* EXERCISE REQUIREMENTS *
**1.** Using the forum thread on array loops, answer these short questions.
(a) Which expression is called "kinda expensive"?
(b) For which two compilers, at least, would Jannis like a solution?
(c) According to phuclv, what do compilers often replace multiplication with?
**2.** Does each statement below agree with the forum thread on array loops? Reply yes or no to each, and quote the words that decide it.
(a) The converted code would make the binaries smaller.
(b) Jannis is still at the planning stage of the program.
(c) The one answer given holds that the loop can be rewritten in this case.

* STUDY TEXT *
-------------------------
1

Imagine calculating a three dimensional array like this:

for (int i = 0; i < I; i++)
{
    for (int j = 0; j < J; j++)
    {
        for (int k = 0; k < K; k++)
        {
            array[k + j * K + i * K * J] = someValue(i, j, k);
        }
    }
}

But the k + j * K + i * K * J part is kinda expensive. Is it possible to tell the compiler to convert the loops into something like this?

array[0] = someValue(0, 0, 0);
array[1] = someValue(0, 0, 1);
array[2] = someValue(0, 0, 2);
array[3] = someValue(0, 1, 0);
...

This would ofcourse make the binaries larger, but would also speed up performance, if this code is executed a lot. Is it possible to do this? Or would I have to generate the code myself and paste it into the source file?

Jannis
  • 233
  • 1
  • 7
  • You ask about loop unrolling, an optimization, but doesn't specify a compiler. There is no answer that fits *all compilers*. It will be compiler specific. Anyway, here's a GCC specific Q&A https://stackoverflow.com/questions/4071690/tell-gcc-to-specifically-unroll-a-loop – StoryTeller - Unslander Monica Jun 01 '19 at 08:07
  • Have you measured, benchmarked and profiled that this is a major bottleneck in your program? Have you done it with compiler optimizations enabled? – Some programmer dude Jun 01 '19 at 08:18
  • 1
    I haven't written the program yet, currently I'm planning. I'd like to have a solution for atleast GCC and MSVC. – Jannis Jun 01 '19 at 08:28
  • 1
    no need to worry about that. compilers are smart enough to optimize for loops and often replace multiplication with pointer increment. In your case [only a single multiplication is used](https://godbolt.org/z/f5sI90) – phuclv Jun 01 '19 at 09:26

1 Answers1

2

I believe in your particular case, we can re-write the loop as:

auto* scan = array;
for (int i = 0; i < I; i++)
-------------------------
* DATA SHOWN *
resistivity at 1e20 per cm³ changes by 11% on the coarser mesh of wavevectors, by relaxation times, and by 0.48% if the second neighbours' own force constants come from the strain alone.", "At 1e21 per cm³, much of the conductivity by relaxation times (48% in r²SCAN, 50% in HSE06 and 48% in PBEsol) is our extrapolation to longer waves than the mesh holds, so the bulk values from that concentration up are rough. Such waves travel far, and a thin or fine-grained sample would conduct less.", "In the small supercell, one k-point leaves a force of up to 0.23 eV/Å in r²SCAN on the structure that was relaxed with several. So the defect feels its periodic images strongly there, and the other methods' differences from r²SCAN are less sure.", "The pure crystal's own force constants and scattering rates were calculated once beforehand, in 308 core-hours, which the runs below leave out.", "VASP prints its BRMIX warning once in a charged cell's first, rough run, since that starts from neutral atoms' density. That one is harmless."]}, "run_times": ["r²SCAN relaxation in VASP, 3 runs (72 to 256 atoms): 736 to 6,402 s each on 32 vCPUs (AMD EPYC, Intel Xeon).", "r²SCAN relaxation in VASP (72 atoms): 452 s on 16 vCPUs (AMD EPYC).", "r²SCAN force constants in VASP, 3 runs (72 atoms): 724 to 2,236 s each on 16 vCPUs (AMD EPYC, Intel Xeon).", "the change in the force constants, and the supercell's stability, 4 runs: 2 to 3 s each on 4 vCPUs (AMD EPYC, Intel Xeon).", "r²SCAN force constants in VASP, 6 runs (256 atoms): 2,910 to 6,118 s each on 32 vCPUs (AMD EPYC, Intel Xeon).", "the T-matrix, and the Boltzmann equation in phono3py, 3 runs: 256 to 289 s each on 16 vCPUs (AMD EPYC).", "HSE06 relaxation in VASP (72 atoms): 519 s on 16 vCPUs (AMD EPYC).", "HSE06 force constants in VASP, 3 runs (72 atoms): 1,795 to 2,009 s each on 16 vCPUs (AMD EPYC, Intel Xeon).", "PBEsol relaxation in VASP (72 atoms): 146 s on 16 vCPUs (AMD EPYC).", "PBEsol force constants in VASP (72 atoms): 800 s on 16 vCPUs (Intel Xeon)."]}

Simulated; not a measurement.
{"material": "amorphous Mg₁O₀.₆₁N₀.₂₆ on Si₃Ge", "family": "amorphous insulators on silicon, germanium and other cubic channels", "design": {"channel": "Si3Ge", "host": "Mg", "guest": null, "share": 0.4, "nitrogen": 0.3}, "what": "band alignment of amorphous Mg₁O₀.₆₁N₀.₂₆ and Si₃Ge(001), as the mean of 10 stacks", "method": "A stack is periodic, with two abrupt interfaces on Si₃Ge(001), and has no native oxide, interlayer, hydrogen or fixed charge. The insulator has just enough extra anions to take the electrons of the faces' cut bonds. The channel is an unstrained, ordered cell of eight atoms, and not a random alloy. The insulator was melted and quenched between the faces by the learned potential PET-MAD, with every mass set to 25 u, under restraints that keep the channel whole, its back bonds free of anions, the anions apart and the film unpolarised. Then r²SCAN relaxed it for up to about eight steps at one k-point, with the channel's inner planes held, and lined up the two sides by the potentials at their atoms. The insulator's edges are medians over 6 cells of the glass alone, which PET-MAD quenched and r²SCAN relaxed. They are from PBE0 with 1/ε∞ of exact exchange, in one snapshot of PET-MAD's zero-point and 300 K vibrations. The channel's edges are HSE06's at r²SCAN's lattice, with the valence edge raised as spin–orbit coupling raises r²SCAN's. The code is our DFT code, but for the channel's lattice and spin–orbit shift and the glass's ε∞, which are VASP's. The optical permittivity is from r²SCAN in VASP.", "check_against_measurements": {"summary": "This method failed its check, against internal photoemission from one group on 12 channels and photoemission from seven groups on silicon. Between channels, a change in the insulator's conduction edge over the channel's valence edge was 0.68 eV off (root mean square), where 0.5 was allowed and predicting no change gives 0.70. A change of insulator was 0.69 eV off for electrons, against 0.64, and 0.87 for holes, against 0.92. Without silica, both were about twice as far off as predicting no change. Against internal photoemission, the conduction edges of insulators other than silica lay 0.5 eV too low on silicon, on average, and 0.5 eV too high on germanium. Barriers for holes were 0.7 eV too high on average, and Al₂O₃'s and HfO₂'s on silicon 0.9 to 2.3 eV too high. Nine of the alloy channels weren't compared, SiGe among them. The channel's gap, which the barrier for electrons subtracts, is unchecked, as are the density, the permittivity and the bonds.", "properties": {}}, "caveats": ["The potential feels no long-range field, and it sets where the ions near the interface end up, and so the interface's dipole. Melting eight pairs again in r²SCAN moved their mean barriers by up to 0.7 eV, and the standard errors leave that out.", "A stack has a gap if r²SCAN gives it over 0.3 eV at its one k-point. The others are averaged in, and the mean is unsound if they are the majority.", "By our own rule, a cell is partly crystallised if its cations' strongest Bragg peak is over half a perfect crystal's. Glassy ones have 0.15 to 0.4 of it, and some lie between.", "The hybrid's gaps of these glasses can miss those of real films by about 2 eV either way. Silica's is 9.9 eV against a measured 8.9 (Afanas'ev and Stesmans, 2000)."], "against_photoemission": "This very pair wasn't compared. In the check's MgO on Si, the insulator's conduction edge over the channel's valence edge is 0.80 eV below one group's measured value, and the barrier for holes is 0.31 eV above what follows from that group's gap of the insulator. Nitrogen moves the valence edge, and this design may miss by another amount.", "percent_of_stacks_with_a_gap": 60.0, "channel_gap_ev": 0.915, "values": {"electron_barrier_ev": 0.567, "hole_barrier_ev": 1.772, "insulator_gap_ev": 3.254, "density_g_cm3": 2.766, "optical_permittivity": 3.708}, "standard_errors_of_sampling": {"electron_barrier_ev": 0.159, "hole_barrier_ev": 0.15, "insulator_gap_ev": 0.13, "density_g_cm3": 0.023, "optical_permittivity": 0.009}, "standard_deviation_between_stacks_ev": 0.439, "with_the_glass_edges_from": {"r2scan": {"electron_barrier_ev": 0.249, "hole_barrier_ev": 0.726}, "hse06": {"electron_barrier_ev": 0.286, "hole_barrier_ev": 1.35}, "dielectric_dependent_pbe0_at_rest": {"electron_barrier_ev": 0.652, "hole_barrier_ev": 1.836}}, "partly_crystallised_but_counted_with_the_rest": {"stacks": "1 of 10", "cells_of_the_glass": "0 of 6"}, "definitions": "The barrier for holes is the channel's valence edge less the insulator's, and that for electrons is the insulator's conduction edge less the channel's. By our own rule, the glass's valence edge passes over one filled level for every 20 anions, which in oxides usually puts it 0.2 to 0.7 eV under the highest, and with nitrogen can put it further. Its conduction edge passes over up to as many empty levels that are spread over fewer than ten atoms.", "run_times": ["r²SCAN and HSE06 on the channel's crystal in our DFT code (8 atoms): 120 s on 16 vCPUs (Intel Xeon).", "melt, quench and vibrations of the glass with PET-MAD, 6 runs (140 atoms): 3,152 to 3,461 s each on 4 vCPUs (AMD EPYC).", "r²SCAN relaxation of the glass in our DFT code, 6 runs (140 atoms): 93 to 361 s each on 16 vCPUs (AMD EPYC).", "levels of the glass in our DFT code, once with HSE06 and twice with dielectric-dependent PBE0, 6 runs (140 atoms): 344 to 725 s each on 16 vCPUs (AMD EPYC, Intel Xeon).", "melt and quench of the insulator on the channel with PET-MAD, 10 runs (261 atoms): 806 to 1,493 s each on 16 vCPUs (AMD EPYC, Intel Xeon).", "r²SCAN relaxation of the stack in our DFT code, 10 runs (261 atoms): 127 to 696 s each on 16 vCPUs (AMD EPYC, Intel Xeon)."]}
-------------------------
* LIST OF ANSWERS *
**1.**
(a) The expression is k + j * K + i * K * J.
(b) Jannis would like a solution for GCC and MSVC.
(c) They often replace it with pointer increment.

**2.**
(a) No: "This would ofcourse make the binaries larger".
(b) Yes: "I haven't written the program yet, currently I'm planning."
(c) Yes: "I believe in your particular case, we can re-write the loop as:"